Electrical resistivity image of the upper crust within the Taupo Volcanic Zone, New Zealand

Abstract

The Taupo Volcanic Zone (TVZ) forms a region of back‐arc extension within the continental crust of New Zealand and is notable for its caldera volcanism, high rate of magmatic production, and high heat flow. On the eastern side of the TVZ, volcanism terminates abruptly along a linear margin. We present the interpretation of three multiple‐source bipole‐dipole resistivity surveys across this margin. The major features of the measured data can be reproduced by using two‐dimensional models of the resistivity in the upper 10 km of the crust. Along the margin the high‐resistivity graywacke basement (300 Ωm increasing to 1300 Ωm) is downfaulted to the west across a zone about 6 km wide, with a total vertical offset of approximately 2 km. The easternmost fault is overlain by an unbroken 0.24 Ma ignimbrite sheet, suggesting the fault has been inactive for this period. Further to the west, at depths greater than 2 km, a conductive zone about 15 km wide and of total conductance 180–280 S has been identified. This conductive zone can be modeled by using a range of resistivities (40–3 Ωm) and thicknesses (8–2 km).

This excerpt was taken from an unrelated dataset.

-6.72, 17.789], [-7.181, -6.874, 19.533], [-9.801, -5.024, 19.538], [-6.205, 2.831, 19.531], [-6.53, -0.404, 19.528], [-6.854, -3.638, 19.525], [-4.57, -8.721, 19.527], [-0.978, -0.866, 19.525], [-9.136, 1.446, 19.524], [-9.462, -1.792, 19.527], [-3.59, 0.983, 19.533], [-3.916, -2.25, 19.529], [-4.236, -5.486, 19.526], [-6.42, -8.57, 21.289], [-9.035, -6.722, 21.288], [-5.441, 1.133, 21.289], [-5.767, -2.103, 21.287], [-6.093, -5.334, 21.287], [-3.808, -10.419, 21.29], [-8.055, 2.981, 21.288], [-8.381, -0.254, 21.285], [-8.709, -3.488, 21.288], [-2.829, -0.715, 21.289], [-3.152, -3.948, 21.288], [-3.48, -7.183, 21.284], [-5.325, -7.02, 21.292], [-7.942, -5.173, 21.29], [-4.348, 2.683, 21.29], [-4.675, -0.553, 21.286], [-5.002, -3.787, 21.285], [-10.556, -3.325, 21.287], [-6.964, 4.53, 21.288], [-7.288, 1.295, 21.286], [-7.616, -1.939, 21.287], [-1.736, 0.832, 21.288], [-2.062, -2.403, 21.284], [-2.386, -5.636, 21.286], [-7.181, -6.871, 23.049], [-9.797, -5.024, 23.05], [-6.201, 2.832, 23.05], [-6.529, -0.404, 23.047], [-6.854, -3.636, 23.047], [-4.568, -8.718, 23.05], [-0.972, -0.865, 23.05], [-9.143, 1.447, 23.047], [-9.467, -1.789, 23.046], [-3.586, 0.983, 23.05], [-3.914, -2.25, 23.048], [-4.24, -5.486, 23.047], [-6.419, -8.568, 24.81], [-9.033, -6.723, 24.809], [-5.439, 1.135, 24.809], [-5.767, -2.101, 24.809], [-6.096, -5.335, 24.808], [-3.806, -10.417, 24.812], [-8.055, 2.982, 24.81], [-8.381, -0.253, 24.807], [-8.707, -3.486, 24.808], [-2.826, -0.713, 24.812], [-3.155, -3.949, 24.807], [-3.481, -7.182, 24.808], [-5.328, -7.022, 24.814], [-7.941, -5.172, 24.811], [-4.348, 2.682, 24.812], [-4.671, -0.551, 24.804], [-5.002, -3.786, 24.808], [-10.556, -3.326, 24.811], [-6.961, 4.53, 24.811], [-7.288, 1.296, 24.807], [-7.615, -1.938, 24.808], [-1.732, 0.834, 24.811], [-2.061, -2.4, 24.81], [-2.39, -5.634, 24.809], [-7.182, -6.869, 26.568], [-9.796, -5.023, 26.57], [-6.199, 2.833, 26.57], [-6.527, -0.404, 26.564], [-6.855, -3.636, 26.564], [-4.561, -8.716, 26.572], [-0.968, -0.867, 26.57], [-9.147, 1.447, 26.558], [-9.472, -1.788, 26.564], [-3.581, 0.985, 26.571], [-3.915, -2.251, 26.57], [-4.245, -5.485, 26.573]]}}], "notes_on_the_results": {"notes": ["the search could add or remove atoms at the chemical potentials given, as if from a reservoir, and the interface energy includes what that gained; had the two crystals been their only source, with pure elements left over, the same cells would give 2.82 J/m², or less if those elements reacted in turn"]}, "run_times": ["structure search with the learned potential PET-MAD, 9 runs (154 to 308 atoms): 734 to 1,429 s each on 16 vCPUs (AMD EPYC, Intel Xeon).", "r²SCAN relaxation in our DFT code (234 atoms): 319 s on 16 vCPUs (AMD EPYC).", "r²SCAN single point in our DFT code (234 atoms): 536 s on 60 vCPUs (Intel Xeon).", "r²SCAN relaxation in our DFT code, 2 runs (286 to 308 atoms): 342 to 625 s each on 60 vCPUs (AMD EPYC, Intel Xeon).", "r²SCAN single point in our DFT code, 2 runs (286 to 308 atoms): 209 to 464 s each on 60 vCPUs (AMD EPYC)."]}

Models incorporating resistivities less than 15 Ωm require the low‐resistivity zone to be wedge shaped, so that conductance increases to the west. The low resistivity is believed to be caused by the presence of clay alteration within volcanoclastic rocks. The large volume of volcanic rocks at depth can be linked to a series of caldera‐forming eruptions that have taken place along the eastern side of the TVZ.